YOUR GOAL ▸
According to the DTV Junkyard 96 column below, in which box set was the book nominated for an award at a horror festival in Italy included?

PASSAGE FOR REVIEW ▸
───

DTV Junkyard 96

Dave Wain’s essential breakdown of this week’s cavalcade of straight-to-disc treats. Step inside the DTV Junkyard…

Monday morning in your local supermarket is perfect for a game of DTV roulette. With most box office fare being over-saturated with opinion and analysis, it’s amazing how many movies continue to sneak out onto disc with little fanfare and an absence of online reviews. Having said that, there’s a level of empowerment here, harking back to the days when we could venture out and discover things for ourselves, a rite of passage replaced now by the verbal diarrhea of a legion of influential horror bloggers with an agenda, an attitude and an army of sycophants, all kowtowing to what’s hot and what’s not.

This is why The Schlock Pit exists. Free from the daily bell-ringing of PR companies, we pride ourselves on looking out for the bastard children of genre filmmaking, hence why DTV Junkyard primarily covers the movies released in the UK that have been shrugged off by the ‘cool kids’ like a bad case of fleas. It’s with these films though that you find stories that deserve more than the bottom shelf of a sterile supermarket aisle, and THE RIFT is the epitome of that. A cursory glance at the credits may rightly hint at some Balkans-based bedlam, but buried within the Zecevic’s, Konjevic’s and Todorovic’s there’s an Irishman by the name of Barry Keating.

“I think it all comes down to Brian taking a chance on me”. The Brian in question is the God-like figure of Brian Yuzna, who screenwriter Keating revealed to me this week was a central figure in his path into the film business. “I met with him years ago to pitch a book on the Re-Animator series. He was into it, so we developed it, but in the end we couldn’t get a publisher on board. Years later I came back to him with the idea of fleshing out the world of Herbert West in comic form, and again that failed to get off the ground. It did though lead directly to a gig writing one-shot comics for Arrow Video’s boutique Blu-ray releases with my friend Stefan Hutchinson.”

“Our book that was included in the Day of the Dead set was nominated for an award at a horror festival in Italy, which is where I met [Serbian filmmakers] Milan Konjevic and Milan Todorovic. I wound up working on a sequel to their movie Zone of the Dead (2009), before landing the gig writing Killer Mermaid (2014). From there we just kept working together, and it’s been great.”

The Rift begins by introducing us to Liz Waid (Katarina Cas), who after a two year break following the loss of her child is tasked with a mission to secure the remains of a downed military satellite deep in the mountains of Eastern Serbia. Paired with soon-to-be-retired agent John Smith (Ken Foree) and his unconventional techniques, the two discover the body of a long-dead astronaut enshrined in the basement of a secluded woodland property, which leads them to suspect that things are far from what they seem.

───

THE DATA ▸

DFT results

orthorhombic InGaAlP3 (space group Imm2), +3% biaxial strain parallel to (001), zero out-of-plane strain by LDA => effective mass of electrons 0.08 mₑ
orthorhombic ordered Hg0.2Zn0.8Se0.8Te0.2 (space group Imm2), +2.4% biaxial strain parallel to (001), zero out-of-plane strain by PBEsol+D3 => effective mass of electrons 0.06 mₑ
In2Ga2Al3As7 (space group I-4m2) by PBEsol => effective mass of electrons 0.05 mₑ
rhombohedral BiAlO3 (space group R3c), uniaxially strained by +2.4% along [0001], zero transverse strain by vdW-DF2 => effective mass of electrons 0.42 mₑ
orthorhombic ordered Sr0.5Ca0.5TiO3 (space group Cmmm), constrained to the SrCaZr2O6 lattice by PBE+U (remark: doubtful) => effective mass of electrons 0.88 mₑ
monoclinic NaMgAlO3 (space group C2/c) by PBEsol => effective mass of electrons 0.34 mₑ
monoclinic ordered Si2.5Ge0.5N4 (space group Cc), [001], [010] shear strain component = +6.75% by PBEsol => effective mass of electrons 0.52 mₑ
monoclinic CdHg5Te6 (space group C2), +3% biaxial strain parallel to (001), zero out-of-plane strain by GLLB-SC => effective mass of electrons 0.33 mₑ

───

WRITTEN SOLUTION ▸
The Day of the Dead set.